Assembly Language Day 06

0x00

This section is dedicated to daily learning and note sharing to help everyone learn assembly language. Why learn assembly language? Because in red-blue confrontations, our tools are often detected and killed by some AV/EDR. Therefore, we need to counter AV, which is the evasion technique. To learn evasion techniques, we must start from the basics. In the future, I may also share some notes on C++, PE file structures, etc. Additionally, I might introduce knowledge related to reverse engineering.

0x01

6. More Flexible Methods for Locating Memory Addresses

Previously, we used the methods [0] and [bx] to locate the addresses of memory units in memory access instructions.

AND and OR Instructions

AND instruction: logical AND instruction, performs bitwise AND operation.

For example, the instruction:

mov al,01100011B
and al,00111011B

After execution, al=00111011B, this instruction can set the corresponding bit of the operand to 0 while keeping other bits unchanged. For example:

  • The instruction to set the sixth bit of al to 0 is and al,10111111B
  • The instruction to set the seventh bit of al to 0 is and al,01111111B
  • The instruction to set the eighth bit of al to 0 is and al,11111110B

OR instruction: logical OR instruction, performs bitwise OR operation.

For example, the instruction:

mov al,01100011B
or  al,00111011B

After execution, al=01111011B, this instruction can set the corresponding bit of the operand to 1 while keeping other bits unchanged. For example:

  • The instruction to set the sixth bit of al to 1 is or al,01000000B
  • The instruction to set the seventh bit of al to 1 is or al,10000000B
  • The instruction to set the eighth bit of al to 1 is or al,00000001B

About ASCII Code

During text editing, encoding and decoding are performed according to ASCII encoding rules.

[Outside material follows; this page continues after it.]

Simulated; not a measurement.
{"material": "Ia-3d Y₃Al₅O₁₂(110) on F-43m TiPtGe(110)", "family": "junctions of semiconductors and insulators", "design": {"substrate": "TiPtGe", "film": "Y3Al5O12", "fit": 1}, "method": "One abrupt interface between two stoichiometric slabs in vacuum, at 0 K, with the film strained to the substrate. Indices are on the axes of each space group's standard setting. Each crystal was relaxed beforehand in r²SCAN+rVV10 in VASP. The learned potential PET-MAD ranked its faces and endings, and with D3 chose the arrangement, and but for magnetic metals and some other magnets set the film's thinning and inner displacements and each slab's far face, which DFT holds as they are. r²SCAN+rVV10 in our DFT code (PAW, 480 eV, dipole correction) relaxed up to 6 Å on each side of the interface, and the same atoms of each slab alone, for up to three pairs of endings. The values are those of the pair with the highest work of separation less the cost of its two cuts, which is the potential's less what the bare slabs gain in DFT. Band edges are those of the unstrained bulk crystals in HSE06, plus any spin–orbit shift from r²SCAN in VASP, lined up by the atoms' potentials in each slab's middle, and followed to the interface along any field there.", "check_against_measurements": {"summary": "The valence offsets were compared with published measurements on 103 pairs, whatever face was measured, and the conduction offsets on 40, many of them derived from measured gaps. They were 0.91 and 0.93 eV off (root mean square). Half of the valence offsets were within 0.38 eV, but 19 missed by over 1 eV, and the worst by 3.9 eV. Sorted afterwards, those with a face that is said to be made neutral by a partly filled plane, or with a warning of a field, did no better than predicting no change, and those with a gap of over 6 eV were about 1.2 eV off. The work and the dipole are unchecked. About a fifth of the library was added after this comparison: most of its magnets, ordered alloys and semimetals, every crystal of over 24 atoms, and those with Pr, Nd or a noble gas.", "properties": {"valence offset": {"bar": "missed, with a mean error in a change of 0.92 eV, against a bar of 0.35 and 1.76 for predicting no change", "least_change_taken_as_resolved": "0.95 eV"}, "conduction offset": {"bar": "missed, with a mean error in a change of 0.70 eV, against a bar of 0.35 and 1.42 for predicting no change", "least_change_taken_as_resolved": "0.95 eV"}}}, "known_limit": "Our DFT code often warns that a k-mesh, which is shifted off Γ, lacks the crystal's symmetry. For 107 bulk crystals with that warning, the HSE06 gaps were within 0.1 eV of VASP's. Its effect on the slabs is untested.", "warnings": ["Only those faces of Y₃Al₅O₁₂ that have small cells were tried, so it may have one of lower energy.", "Nothing tests how far the two crystals would react in time, or whether this interface could be grown. Other faces, endings or oxygen contents can give very different values."], "caution": "Some of these results are doubtful; see the notes after them.", "substrate": {"formula": "TiPtGe", "space_group": "F-43m", "lattice_lengths_A": [5.937, 5.937, 5.937], "face": "(110)", "cells_in_the_ending": 1, "outer_planes_before_relaxing": "TiPtGe, TiPtGe at 2.1 Å", "on_the_relaxed_bare_face": "each element's outermost atom lies at a depth of 0.0 Å for Ge, 0.1 Å for Ti and 0.2 Å for Pt", "hse06_gap_eV": 1.5, "r2scan_rvv10_gap_without_spin_orbit_coupling_eV": 1.1, "spin_orbit_coupling_included": true, "bare_ionisation_energy_eV": 4.76, "bare_electron_affinity_eV": 3.25}, "film": {"formula": "Y3Al5O12", "space_group": "Ia-3d", "lattice_lengths_A": [11.98, 11.98, 11.98], "face": "(110)", "cells_in_the_ending": 1, "outer_planes_before_relaxing": "O, YAl at 0.4 Å, O₃ at 1.0 Å, Y₂Al₂O₄ at 1.6 Å (the cut goes through a plane of O₄, and leaves it partly filled, with O)", "on_the_relaxed_bare_face": "each element's outermost atom lies at a depth of 0.0 Å for O, 0.6 Å for Y and 0.7 Å for Al", "note": "The lattice lengths are the unstrained crystal's, and the bare levels the strained film's.", "hse06_gap_eV": 6.25, "r2scan_rvv10_gap_without_spin_orbit_coupling_eV": 5.06, "spin_orbit_coupling_included": true, "bare_ionisation_energy_eV": 7.4, "bare_electron_affinity_eV": 1.16}, "fit": "1 cell of Y₃Al₅O₁₂(110) on 4 of TiPtGe(110), with [1-1-1] along [1-1-1], in 99.7 Å² and 332 atoms; the film is strained by −0.9% and −0.9% in the plane and +0.7% along its normal", "values": {"valence_offset_eV": -3.91, "conduction_offset_eV": 0.83, "work_of_separation_J_per_m2": 2.23, "shortest_distance_across_A": 1.77, "interface_dipole_eV": -1.26, "alignment": "straddling (type I), with the lower conduction edge in TiPtGe and the higher valence edge in TiPtGe"}, "standard_errors": {}, "definitions": {"valence_offset_eV": "The film's valence edge less the substrate's.", "conduction_offset_eV": "The film's conduction edge less the substrate's.", "work_of_separation_J_per_m2": "The energy to part the interface into two relaxed slabs, with the film still strained.", "shortest_distance_across_A": "The shortest distance between an atom of the substrate and one of the film.", "interface_dipole_eV": "How far joining raises the film's levels against the substrate's, from where a common vacuum level puts them."}, "search": ["the learned potential PET-MAD, with D3's dispersion, relaxed 32 placings, and has a work of separation of 2.35 J/m² for this one", "TiPtGe ends, before relaxing and in one cell of its face, in TiPtGe, TiPtGe at 2.1 Å", "Y₃Al₅O₁₂ ends, before relaxing and in one cell of its face, in O, YAl at 0.4 Å, O₃ at 1.0 Å, Y₂Al₂O₄ at 1.6 Å (the cut goes through a plane of O₄, and leaves it partly filled, with O)"], "other_endings": [], "bonding": "shortest distance across 1.77 Å (O–Ti, the film's atom first); contacts within 1.17 times their covalent radii and 0.7 Å of both atoms' shortest: O–Ti 5.0 per nm² at 1.77–2.05 Å, Al–Pt 3.0 per nm² at 2.36–2.59 Å, Y–Pt 2.0 per nm² at 2.94–3.10 Å, Y–Ge 3.0 per nm² at 2.99–3.23 Å", "structure": {"cell_A": [[8.396, 5.937, 0.0], [-8.396, 5.937, 0.0], [0.0, 0.0, 57.6]], "symbols": "Ti Pt Ge Ti Pt Ge Ti Pt Ge Ti Pt Ge Ti Pt Ge Ti Pt Ge Ti Pt Ge Ti Pt Ge Ti Pt Ge Ti Pt Ge Ti Pt Ge Ti Pt Ge Ti Pt Ge Ti Pt Ge Ti Pt Ge Ti Pt Ge Ti Pt Ge Ti Pt Ge Ti Pt Ge Ti Pt Ge Ti Pt Ge Ti Pt Ge Ti Pt Ge Ti Pt Ge Ti Pt Ge Ti Pt Ge Ti Pt Ge Ti Pt Ge Ti Pt Ge Ti Pt Ge Ti Pt Ge Ti Pt Ge Ti Pt Ge Ti Pt Ge Ti Pt Ge Ti Pt Ge Ti Pt Ge Ti Pt Ge Ti Pt Ge Ti Pt Ge Ti Pt Ge Ti Pt Ge Ti Pt Ge Ti Pt Ge O Y Al O O O Y Y Al Al O O O O O O O O Al Al Al Al O O O O O O O O Y Y Al Al O O O O Y Y Al Al O O O O Y Y Al Al O O O O O O O O Al Al Al Al O O O O O O O O Y Y Al Al O O O O Y Y Al Al O O O O Y Y Al Al O O O O O O O O Al Al Al Al O O O O O O O O Y Y Al Al O O O O Y Y Al Al O O O O Y Y Al Al O O O O O O O O Al Al Al Al O O O O O O O O Y Y Al Al O O O O Y Y Al Al O O O O Y Y Al Al O O O O O O O O Al Al Al Al O O O O O O O O Y Y Al Al O O O Y Al O", "substrate_atoms": 132, "positions_from_the_learned_potential_A": [[-4.2, 5.91, 6.85], [-2.1, 10.37, 6.93], [4.2, 2.99, 6.76], [-2.1, 8.89, 8.88], [-4.2, 7.41, 8.92], [-2.1, 5.96, 8.92], [-4.2, 5.94, 11.0], [6.3, 4.46, 10.99], [4.2, 2.97, 11.0], [-2.1, 8.91, 13.09], [-4.2, 7.42, 13.09], [-2.1, 5.94, 13.09], [-4.2, 5.94, 15.19], [-2.1, 10.39, 15.19], [-4.2, 8.91, 15.19], [-2.1, 8.91, 17.28], [-4.2, 7.42, 17.28], [-2.1, 5.94, 17.28], [-4.2, 5.94, 19.38], [-2.1, 10.39, 19.38], [-4.2, 8.91, 19.38], [-2.1, 8.91, 21.48], [-4.2, 7.42, 21.48], [-2.1, 5.94, 21.48], [-4.21, 5.94, 23.6], [-2.1, 10.38, 23.59], [-4.17, 8.89, 23.57], [-2.1, 9.0, 25.75], [-4.17, 7.38, 25.68], [-2.1, 5.95, 25.59], [-3.99, 5.99, 28.0], [6.2, 4.67, 27.86], [4.24, 3.02, 27.7], [0.0, 11.85, 6.85], [2.1, 4.44, 6.93], [0.0, 2.99, 6.76], [2.1, 2.96, 8.88], [-0.0, 1.47, 8.92], [-6.3, 5.96, 8.92], [0.0, 0.0, 11.0], [2.1, 4.46, 10.99], [0.0, 2.97, 11.0], [2.1, 2.97, 13.09], [0.0, 1.48, 13.09], [-6.3, 5.94, 13.09], [0.0, 0.0, 15.19], [2.1, 4.45, 15.19], [0.0, 2.97, 15.19], [2.1, 2.97, 17.28], [0.0, 1.48, 17.28], [-6.3, 5.94, 17.28], [0.0, 0.0, 19.38], [2.1, 4.45, 19.38], [0.0, 2.97, 19.38], [2.1, 2.97, 21.48], [0.0, 1.48, 21.48], [-6.3, 5.94, 21.48], [0.02, 11.84, 23.57], [2.1, 4.46, 23.57], [0.01, 3.01, 23.51], [2.17, 2.91, 25.59], [0.04, 1.47, 25.5], [-6.3, 5.9, 25.81], [6.8, 6.86, 29.05], [2.04, 4.39, 27.57],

When we press the ‘a’ key on the keyboard, the information is sent to the computer, encoded according to ASCII rules, and stored as 61H in a specified space in memory. The text editing software retrieves 61H from memory, sends it to the video memory, and the graphics card interprets the information in video memory using ASCII rules as the character ‘a’, which the graphics card driver displays on the screen.

Data Given in Character Form

We can indicate that data is given in character form in the assembly program using the ‘……’ method, and the compiler will convert them into corresponding ASCII codes, as shown in the following program:

assume cs:code,ds:data

data segment
  db 'unIX'
  db 'foRK'
data ends

code segment

start:
  mov al,'a'
  mov bl,'b'
  mov ax,4c00h
  int 21h
code ends
end start

In the above source program, db unIX is equivalent to db 75h,6eh,49h,58h, and mov bl,’b’ is equivalent to mov bl,62h

Using the d command to view the data segment, since ds=0B2D, the program starts from segment 0B3DH, and since the data segment is the first segment in the program, its segment address is 0B3DH.

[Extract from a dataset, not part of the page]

bottom.", "Counting from the valence-band top, the study from r²SCAN's energies, in HSE06's gap of 6.3 eV, has (+1/0) at 4.56 eV; (0/−1) at 4.74 eV. That puts (+1/0) 1.70 eV and (0/−1) 1.52 eV below HSE06's conduction-band bottom.", "At a charge of +1, it has 5 O at 1.70 to 1.85 Å, where Y had 8 O at 2.30 to 2.46 Å (of which 3 O are now 3.10 to 3.47 Å away), and lies 0.9 Å off the site, and 2 O atoms have moved 0.5 to 0.7 Å towards the defect's site. At a charge of 0, with one unpaired electron and 58% of the atoms' spin on one Si, it has 3 O at 1.68 to 1.71 Å, where Y had 8 O at 2.30 to 2.46 Å (of which 5 O are now 2.59 to 3.47 Å away), and lies 0.9 Å off the site. At a charge of −1, it has 3 O at 1.80 to 1.86 Å, where Y had 8 O at 2.30 to 2.46 Å (of which 5 O are now 2.67 to 3.36 Å away), and lies 0.7 Å off the site.", "The defect's own relaxation in DD-RSH-CAM gained 0.12 eV at +1, 0.17 eV at 0 and 0.17 eV at −1.", "At a charge of 0 the defect can capture a hole from the valence-band top, which frees 5.84 eV. The atoms then move, by 5.9 amu^½ Å in mass-weighted distance, and give 2.86 eV to phonons, so the emission peaks at 2.98 eV. Of that relaxation, 0.48 eV is the correction for the cell's size, mostly for the ions' polarisation beyond it. The motion and its forces are only those within the cell. By the forces that set off that motion, the phonons' mean energy is 47 meV, and so the Huang–Rhys factor is 61. That makes the band 0.86 eV wide at half its height in the cold, and 1.02 eV at 300 K. The two states' parabolas cross 0.78 eV up, which is the classical barrier to capture without light. Any error in DD-RSH-CAM's gap passes into these energies. Stiff modes rule the phonons' mean energy, so the Huang–Rhys factor is a lower bound. This hybrid's light, as it's calculated here, wasn't checked against measurement.", "The charge 0 is stable by only 0.05 eV, which is within this method's error, so it may not be stable at all. In our tests on nine oxides of Zn, Cd or main-group metals, DD-RSH-CAM's gap was always wider than the measured one, by 0.7 eV on average. So this gap may be too wide, and levels may lie nearer one edge or both than is given."]}, "run_times": ["HSE06 single point, with a search for lower states, in our DFT code, 2 runs (80 atoms): 205 to 346 s each on 8 vCPUs (AMD EPYC).", "HSE06 relaxation, with a search for lower states, in our DFT code, 4 runs (80 atoms): 130 to 1,200 s each on 8 vCPUs (AMD EPYC, Intel Xeon).", "HSE06 band edges of the host in our DFT code (80 atoms): 66 s on 16 vCPUs (AMD EPYC).", "DD-RSH-CAM single point, with a search for lower states, in our DFT code, 2 runs (80 atoms): 164 to 325 s each on 8 vCPUs (AMD EPYC).", "DD-RSH-CAM relaxation, with a search for lower states, in our DFT code, 5 runs (80 atoms): 237 to 1,213 s each on 8 vCPUs (AMD EPYC, Intel Xeon).", "DD-RSH-CAM band edges of the host in our DFT code (80 atoms): 80 s on 16 vCPUs (AMD EPYC).", "HSE06 single point of a reference in our DFT code, 2 runs (2 atoms): 11 to 32 s each on 8 vCPUs (AMD EPYC).", "r²SCAN single point, with a search for lower states, in our DFT code, 4 runs (80 atoms): 51 to 117 s each on 8 vCPUs (AMD EPYC, Intel Xeon).", "r²SCAN single point of a reference in our DFT code, 2 runs (2 atoms): 3 to 11 s each on 8 vCPUs (AMD EPYC, Intel Xeon).", "G₀W₀ of the host in our DFT code (80 atoms): 156 s on 16 vCPUs (Intel Xeon).", "G₀W₀ of a doped supercell in our DFT code (80 atoms): 164 s on 16 vCPUs (Intel Xeon)."]}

Using the d command to view the data segment, debug displays its contents in hexadecimal and ASCII character format.

Case Conversion Issues

Consider the following problem: fill in the code in codesg to convert the first character in datasg to uppercase and the second string to lowercase.

assume cs:codesg,ds:datasg

datasg segment
  db 'BaSiC'
  db 'iNf0rMaTi0n'
datasg ends

codesg segment
  start:
    mov ax,14c00h
    int 21h
codesg ends
end start

The ASCII codes for the same letter in uppercase and lowercase are different, with the ASCII value of lowercase letters being 20H greater than that of uppercase letters.

However, to convert characters in the program between cases, we first need to determine their case. Taking BaSiC as an example:

assume cs:codesg,ds:datasg

datasg segment
  db 'BaSiC'
  db 'iNf0rMaTi0n'
datasg ends

codesg segment
  start:
    mov ax,datasg
    mov ds,ax
    mov bx,0
    mov cs,5
  s:
    mov al,[bx]
    ; if (al) > 61h, it is the ASCII code of a lowercase letter, then sub al, 20h
    mov [bx],al
    inc bx
    loop s
    mov ax,14c00h
    int 21h
codesg ends
end start

The judgment here will use some instructions that we have not yet learned, so we consider other methods.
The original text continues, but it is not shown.